Amid the finalisation of the India-US deal, the Reserve Bank of India’s (RBI) Monetary Policy Committee (MPC) will likely keep the gunpowder dry at the upcoming policy meeting, scheduled during February 4-6, according to global brokerage Bank of America (BofA).
BofA believes that the trade deal boosts growth outlook, reducing the need for further repo rate cuts by the RBI MPC, also marking a possible end to the rate-cut cycle for now. The MPC may retain a neutral policy stance.
"…while there is space for the MPC to provide a growth supportive rate cut, it remained contingent on India achieving a trade deal with the US, which has remained one of the key sources of uncertainty for the growth outlook. The deal now would boost the growth certainty, and the current momentum seen in high-frequency indicators can continue to sustain."
BofA, therefore, changed its rate cut call of 25bps to HOLD for the upcoming Feb 6th meeting, it said in a report dated February 3. RBI has cumulatively eased the repo rate by 125 bps from the peak over the last year or so, bringing it lower to 5.25%.
"We also believe RBI is now done cutting rates but will continue to manage its liquidity provisions carefully to ensure rate transmission remains active,” it added.
Earlier, BofA had projected that there was room for the MPC to deliver another 25 bps rate cut, but only if uncertainty around India’s trade negotiations with the US persisted. With the deal now finalised, that uncertainty has effectively disappeared.
The White House on Monday evening announced it will roll back tariff penalties on India, which were in place since August 2025, for importing Russian crude oil (25%), and a reciprocal tariff of 25%, down to 18% cumulatively.
According to the brokerage, the US announcement that India will stop purchasing Russian crude oil and instead expand purchases from the US and Venezuela, while lowering tariffs on Indian goods, adds a geopolitical as well as economic dimension to the deal.
The top-line tariff rate falling to 18% gives India a competitive footing in global trade, especially as earlier effective tariff levels had reached as high as 30–35% once sectoral duties were factored in.
One of the most significant takeaways from the trade pact is the estimated drop in effective tariff burden on Indian goods. While the headline tariff rate is now 18%, BofA estimates that even after factoring in Section 232 duties on steel, aluminium, and automobiles, the effective tariff rate could fall to around 12–13%, down sharply from nearly 30–35% earlier.

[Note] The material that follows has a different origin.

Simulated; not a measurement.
{"formula": "K3PuSb2Se6", "space_group": "C2/m", "property": "refractive index and optical absorption", "method": {"name": "r²SCAN+rVV10 by independent particles, moved to HSE06's gap, without excitons, local fields, phonons or spin–orbit coupling", "program": "dft", "known_error": "We have no test on magnets, and in our tests on 54 other crystals with direct gaps over 1.2 eV, it missed the refractive index measured below the gap by 3% on average."}, "notes": ["In a magnet one shift for all transitions is crude, and those within an ion's own shell, which colour many such crystals, are missing. With Pu, spin–orbit coupling could lower the edge by anything from almost nothing to about 1.2 eV, and no value from this spectrum is corrected for that. If p, d or f levels of Pu and Sb form a band edge, spin–orbit coupling mixes them, which can brighten a weak or forbidden transition, though not one that parity forbids, and can shrink the spread between polarisations. r²SCAN+rVV10 misplaces the f levels of Pu, so the transitions from or to them are unreliable.", "Spin–orbit coupling, which is left out, splits a partly filled f shell, and may change the gap and this spectrum markedly.", "The onsets share the error of HSE06's gap. We have no test on such magnets, and in our tests on four magnetic dioxides of actinides HSE06 missed the measured gap by 0.3 eV on average.", "The remaining notes are on the crystal's structure and ground state.", "A partly filled 5f shell has several states in r²SCAN, and a calculation can end in one that is up to 0.1 eV per atom above the lowest, with another gap and another ranking of the magnetic orders.", "r²SCAN puts the filled 5f levels of plutonium too high and the empty ones too low, so the real gap may be much wider than r²SCAN's.", "With spin–orbit coupling a gap in r²SCAN+rVV10 is usually too narrow, so it needn't be nearer the real one than the gap without.", "r²SCAN+rVV10 can choose the wrong magnetic order, or give one to a crystal that really has none."], "caution": "Some of these results are doubtful; see the notes after them.", "structure": {"cell": {"a": 7.335, "b": 12.691, "c": 7.941, "beta": 108.02}, "sites": [["K", "2a", 0, 0, 0], ["K", "4g", 0, 0.3326, 0], ["Pu", "2d", 0, 0.5, 0.5], ["Sb", "4h", 0, 0.1668, 0.5], ["Se", "4i", 0.2325, 0, 0.7113], ["Se", "8j", 0.2384, 0.3316, 0.709]], "relaxed_in": "r²SCAN+rVV10", "starting_structure": "a calculated one from the Alexandria database"}, "values": {"refractive_index_at_long_wavelengths": 2.69, "electronic_permittivity": 7.25, "refractive_index_at_589_nm": 2.98, "refractive_index_at_589_nm_by_polarisation": {"perpendicular to the ab plane": 2.69, "along a": 3.11, "along b": 3.12}, "birefringence_at_long_wavelengths": 0.293, "birefringence_at_589_nm": 0.437, "abbe_number": null, "onset_of_direct_absorption_at_1_per_μm_eV": 2.65, "onset_above_band_gap_eV": 0.6, "onset_of_direct_absorption_at_10_per_μm_eV": 2.95, "direct_absorption_at_589_nm_per_μm": 0.023, "efficiency_of_an_ideal_solar_cell_0.5_μm_thick_by_direct_absorption_percent": 10.5}, "ground_state": {"method": "r²SCAN+rVV10", "program": "dft", "energy_above_hull_meV_per_atom": 15, "magnetic_order": "antiferromagnetic", "kind_of_order_is_decided_in_this_method": false}, "notes_on_the_results": {"notes": ["Every transition is moved up by 0.98 eV, which makes the least direct gap 2.04 eV, as in HSE06. That is also its band gap.", "The transition across r²SCAN+rVV10's least direct gap is forbidden or nearly so: its Kane energy 2|p|²/m is under 0.01 eV. The first transition at that point whose mean Kane energy is 1 eV or more lies 1.01 eV higher.", "Direct absorption that is under 1 per μm, but can still matter in a thick piece, begins at the least direct gap of 2.04 eV.", "Some polarisation reaches 1 per μm at 2.25 eV, and at 2.88 eV all of them do, a spread of 0.63 eV. The first polarisation lies at 25° from b and the last at 5° from c, 81° apart. In between, the strongest absorption falls back to 0.33 per μm, at 2.38 eV.", "Up to 9 eV, the mean ε₂, smoothed by 0.1 eV, has peaks of 16 at 4.6 eV and 4.8 at 8.3 eV.", "Light of 589 nm lies above the direct gap, so the index there is the real part of a complex one, which we haven't tested and which can change fast with the wavelength. The mean index rises by 0.2840 from 656 to 486 nm, for an Abbe number of 7.0, which doesn't count, since the crystal absorbs at or near those wavelengths.", "Sunlight (AM1.5G) offers 13.7 mA/cm² above the band gap of 2.04 eV, of which a film 500 nm thick on a mirror, with no reflection at its front, absorbs 6.7. With only the radiative loss of a perfect absorber with that gap, a film's efficiency would be 10.5%.", "The remaining notes are on the crystal's structure and ground state.", "The ground state's moments on plutonium are the spins alone, without the orbital moments that spin–orbit coupling brings. The real moments on plutonium, and their order, may be quite different, or they may vanish.", "The magnetic order is undecided, since the lowest states are too close to rank with confidence.", "The ground state's band edges weren't searched for again with spin–orbit coupling, so its gap with that may be too wide."]}, "run_times": {"this_property": ["HSE06 single point with band energies, 2 runs (24 atoms, 12 k-points, bands at 6 k-points, spin-polarised): 28 to 29 min each on 32 vCPUs (Intel Xeon).", "PBEsol+U single point, 2 runs (24 atoms, 4 k-points, spin-polarised): 52 s to 6.0 min each on 4 vCPUs (Intel Xeon).", "PBEsol+U search for the lowest filling of the orbitals (24 atoms, 4 k-points, spin-polarised, light settings): 6.9 min on 4 vCPUs (Intel Xeon).", "r²SCAN+rVV10 single point with independent-particle optics, with its SCF unconverged, 2 runs (24 atoms, 72 k-points, spin-polarised): 7.2 min (1 k-point for the optics, 62 empty bands) and 22 min (148 empty bands) on 16 vCPUs.", "r²SCAN+rVV10 single point with independent-particle optics, 2 runs (24 atoms, 72 k-points, spin-polarised): 28 min (1 k-point for the optics, 62 empty bands) and 47 min (148 empty bands, k·p interpolation between the k-points) on 32 vCPUs (Intel Xeon).", "Together these used 79 vCPU-hours."]}}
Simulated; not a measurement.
{"formula": "BaCaMgSbP", "space_group": "Cmc2_1", "property": "dielectric response", "method": {"name": "r²SCAN perturbation theory for the field, and r²SCAN+rVV10 finite displacements for the vibrations, at 0 K", "program": "dft", "known_error": "In our tests against measurements, in r²SCAN, electronic permittivities of main-group and closed-shell compounds were typically 4% too high (65 crystals), and static ones under 20 were 4% off (85, mostly measured at room temperature)."}, "notes": ["In our tests on crystals that have gaps under 1.5 eV and no Pb or Bi, the electronic permittivity was up to 40% off.", "The indices and the reflectance, at normal incidence, hold well below the gap and above the vibrations, and the polarisability is by Clausius and Mossotti's relation. A single permittivity is a mean over directions, and the single index and the reflectance follow from the mean electronic permittivity. The principal indices are listed lowest first, and the birefringence is their spread.", "Tensors have x along a and y in the plane of a and b, and a Born tensor is that of the atom at its site's listed position, with a row for each direction of the field.", "The listed frequencies are harmonic, at Γ and transverse, with each degenerate set given once. Stability away from Γ wasn't calculated.", "The static permittivity is for a cell that keeps its shape, so it leaves out any part from a piezoelectric strain.", "The values leave out spin–orbit coupling.", "The remaining notes are on the crystal's structure and ground state.", "Without spin–orbit coupling, a narrow gap in r²SCAN+rVV10 of a compound of Sb, Te, Hg or Tl can be too wide as well as too narrow."], "caution": "Some of these results are doubtful; see the notes after them.", "values": {"static_permittivity": 15.3, "electronic_permittivity": 8.25, "ionic_permittivity": 7.1, "refractive_index": 2.87, "principal_refractive_indices": [2.859, 2.867, 2.89], "birefringence": 0.031, "reflectance_below_the_gap": 0.234, "electronic_polarisability_Å3_per_formula_unit": 25.4, "static_permittivity_tensor": [[13.8, 0, 0], [0, 15.7, 0], [0, 0, 16.6]], "electronic_permittivity_tensor": [[8.17, 0, 0], [0, 8.22, 0], [0, 0, 8.35]], "born_charges_e": [{"site": "Ba", "mean": 2.55, "tensor": [[2.28, 0, 0], [0, 3.36, 0.39], [0, 0.33, 2.0]]}, {"site": "Ca", "mean": 2.05, "tensor": [[2.25, 0, 0], [0, 1.51, 0.16], [0, 0.06, 2.39]]}, {"site": "Mg", "mean": 1.7, "tensor": [[1.86, 0, 0], [0, 1.46, 0.11], [0, -0.09, 1.78]]}, {"site": "Sb", "mean": -2.99, "tensor": [[-3.06, 0, 0], [0, -2.83, -0.41], [0, -0.03, -3.08]]}, {"site": "P", "mean": -3.31, "tensor": [[-3.33, 0, 0], [0, -3.51, 0.04], [0, 0.02, -3.08]]}], "infrared_active_frequencies_cm-1": [46, 83, 84, 88, 102, 104, 115, 137, 140, 159, 164, 167, 169, 188, 189, 211, 236, 242, 249, 274, 292, 300], "permittivity_that_each_adds": [0.85, 0.06, 0.42, 0.12, 0.06, 0.07, 1.32, 0.0, 0.08, 0.09, 0.34, 0.42, 0.0, 0.86, 0.26, 0.25, 0.71, 0.3, 0.04, 0.34, 0.0, 0.51], "other_optical_frequencies_cm-1": [71, 101, 148, 162, 299], "highest_polar_longitudinal_frequency_cm-1": 332}, "structure": {"cell": {"a": 4.514, "b": 17.364, "c": 7.668}, "sites": [["Ba", "4a", 0, 0.2166, 0], ["Ca", "4a", 0, 0.0333, 0.3654], ["Mg", "4a", 0, 0.4073, 0.1951], ["Sb", "4a", 0, 0.4344, 0.5741], ["P", "4a", 0, 0.1574, 0.6087]], "relaxed_in": "r²SCAN+rVV10", "starting_structure": "a calculated one from the Open Quantum Materials Database"}, "ground_state": {"method": "r²SCAN+rVV10", "program": "dft", "energy_above_hull_meV_per_atom": 21, "magnetic_order": "none"}, "notes_on_the_results": {"notes": ["The least direct gap is only 1.14 eV in r²SCAN+rVV10, whose gaps are usually too narrow, so the electronic permittivity and the figures that grow with it may be too large. In our tests r²SCAN's ε∞ was 7% above measurement in GaAs, but 29% in Cu₂O, whose band edge has d states.", "Of the 7.10 that the ions add to the mean permittivity, 1.32 comes from the vibration at 115 cm⁻¹ (kinetic energy 53% Sb and 37% Ba), 0.86 from that at 188 cm⁻¹ (64% Ca and 20% P) and 0.85 from that at 46 cm⁻¹ (55% Ba and 36% Sb). The polar vibrations' mean frequency, weighted by what each adds and taken over inverse squares, is 101 cm⁻¹.", "The lowest optical vibration's kinetic energy is 55% Ba and 36% Sb, and the highest one's 55% Mg and 44% P."]}, "run_times": {"this_property": ["r²SCAN+rVV10 finite-difference Γ-point phonons with their ground state (10 atoms, 80 k-points): 99 s on 16 vCPUs (AMD EPYC).", "r²SCAN DFPT permittivity and Born charges with their ground state (10 atoms, 80 k-points, 270-point k-mesh for the density and further k-points of its own for the field's response): 75 s on 16 vCPUs (AMD EPYC).", "Together these used 46 vCPU-minutes."]}}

“Post today’s announcements, we estimate that even without accounting for the rupee weakness persisting to some extent, the impact of 18% tariffs will be blunted, but by our estimates, accounting for section 232 tariffs on all products like steel, aluminum and automobiles staying in place, we estimate the effective tariff rate on India might be just around 12-13% as per our estimates, down from almost 30-35% previously."
It highlighted that this would provide significant relief to India’s export sector, especially labour-intensive areas such as gems & jewellery, textiles, agricultural products and engineering goods.
The brokerage also sees growth upside risks to India’s FY27 GDP projections of 6.8%, but will undertake a thorough review before making any changes.
"We already see reasonable growth in high-frequency indicators, and expect GDP growth to benefit further from this trade breakthrough,” BofA stated.
This improvement in export economics reduces downside risks to GDP growth and strengthens external sector stability — both of which are key inputs into RBI’s policy framework.
In essence, the trade deal has removed one of the biggest overhangs on India’s growth outlook.